50 Squadron photograph shows 16 Dambusters together

Pic: Frank Pleszak

Of the 133 men who flew on the Dams Raid in May 1943, some 26 had previously flown in one of the RAF’s crack bomber squadrons, 50 Squadron based at RAF Skellingthorpe. Of these, Flt Lt Mick Martin DFC and his mainly Australian crew had finished a tour in October 1942, and had gone on to instructional duties. In February 1943 most of the rest were still based at Skellingthorpe, when the photograph seen above was taken. So this represents the largest single group of Dams Raid participants pictured together before the raid.

A recent post on a Friends of Skellingthorpe Facebook page led to the identification of a number of men in the group photograph. Thanks are due to the people who participated in this, and to Christina Spencer who originally posted the picture.

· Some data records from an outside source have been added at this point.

# Output of a DFT surrogate

[ML-r2SCAN and HSE06] orthorhombic Na4Ru3F19 [Pna21]: ε_s = 5.48
[ML-r²SCAN] La6In2CN [Fm-3m], (211) surface: surface energy γ = 0.98 J/m²
[ML-r²SCAN] cubic Bi2Ge2O7 [Fd-3m], absolute temperature 300 K: isotope-pure lattice thermal conductivity (LTC) = 2.39 W m-1 K-1
[ML-r2SCAN+U] monoclinic ZnCo3(P2O7)2 [P21/c], (0 1 0) face, from the bulk band edges: VBM depth below vacuum = 7.05 eV
[ML-r2SCAN+rVV10] InSeBr bilayer (remark: this method failed a lab check): ideal work of separation = 0.204 J/m²
[ML-r²SCAN] hexagonal Cu5Ge [P-62m], (11-20) face: electron work function = 4.58 eV
[ML-r2SCAN+rVV10] monoclinic AcICl2 [Pm]: heat of formation = -2.56 eV atom⁻¹
[ML-r²SCAN] Ba2(C3O3N3)(OCN) [P-1]: ε_s = 8.1
[ML-r2SCAN+rVV10] Y(0001) on top of rock salt-type VN(110) (remark: this method failed a lab check): work of separation W_sep = 3.84 J/m²
[ML-r2SCAN+rVV10] bilayer P2SeO6 (remark: this method failed a lab check): ideal work of separation = 0.266 J/m²
[ML-r2SCAN+U] monoclinic CuGeO2 [C2/m], (1 0 0) face, from the bulk band edges: VBM depth below vacuum = 5.24 eV
[ML-r²SCAN] ErMgAsO [P4/nmm], (101) surface, from the bulk band edges (remark: 4f levels left out): VBM depth below vacuum = 3.82 eV
[ML-RPBE] tetragonal CsSc4SnO2S2 [P4/mmm], (0 0 1) face: RPBE ΔE_ads(*C) = 4.43 eV
[ML-r²SCAN] monoclinic Rb2Na2CeO4 [C2/m]: electron effective mass m* = 31 m_0
[ML-r2SCAN+rVV10] triclinic C15H11NO4Se [P-1]: electron effective mass m* = 6.6 m_0
[ML-r2SCAN+rVV10] monoclinic Mg3Zr4Cr6N4O30 [C2/c]: incompressibility = 94 GPa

As of 7 October 2020, the following 16 men have been identified [Ranks and decorations as of 16 May 1943]:

Maudslay crew (AJ-Z on Dams Raid)
Sqn Ldr Henry Maudslay DFC (pilot)
Sgt Jack Marriott DFM (flight engineer)
Flg Off Robert Urquhart DFC (navigator)
Flg Off William Tytherleigh DFC (front gunner)

Knight crew (AJ-N)
Plt Off Les Knight (pilot)
Sgt Ray Grayston (flight engineer)
Flg Off Sydney Hobday (navigator)
Flt Sgt Robert Kellow (wireless operator)
Flg Off Edward Johnson (bomb aimer)
Sgt Fred Sutherland (front gunner)
Sgt Harry O’Brien (rear gunner)

Gibson crew (AJ-G)
Plt Off Harlo Taerum (navigator)
Flt Lt Richard Trevor-Roper DFM (rear gunner)

Hopgood crew (AJ-M)
Flg Off Kenneth Earnshaw (navigator)
Flt Sgt John Fraser (bomb aimer)

Shannon crew (AJ-L)
Sgt Brian Jagger (front gunner)

It is believed that the following were still at Skellingthorpe at the time, but they are yet to be identified in the picture:
Sgt Norman Burrows (rear gunner, AJ-Z)
Wrt Off Alden Cottam (wireless operator, AJ-Z)
Plt Off John Fuller (bomb aimer, AJ-Z)
Plt Off Frederick Spafford (bomb aimer, AJ-G)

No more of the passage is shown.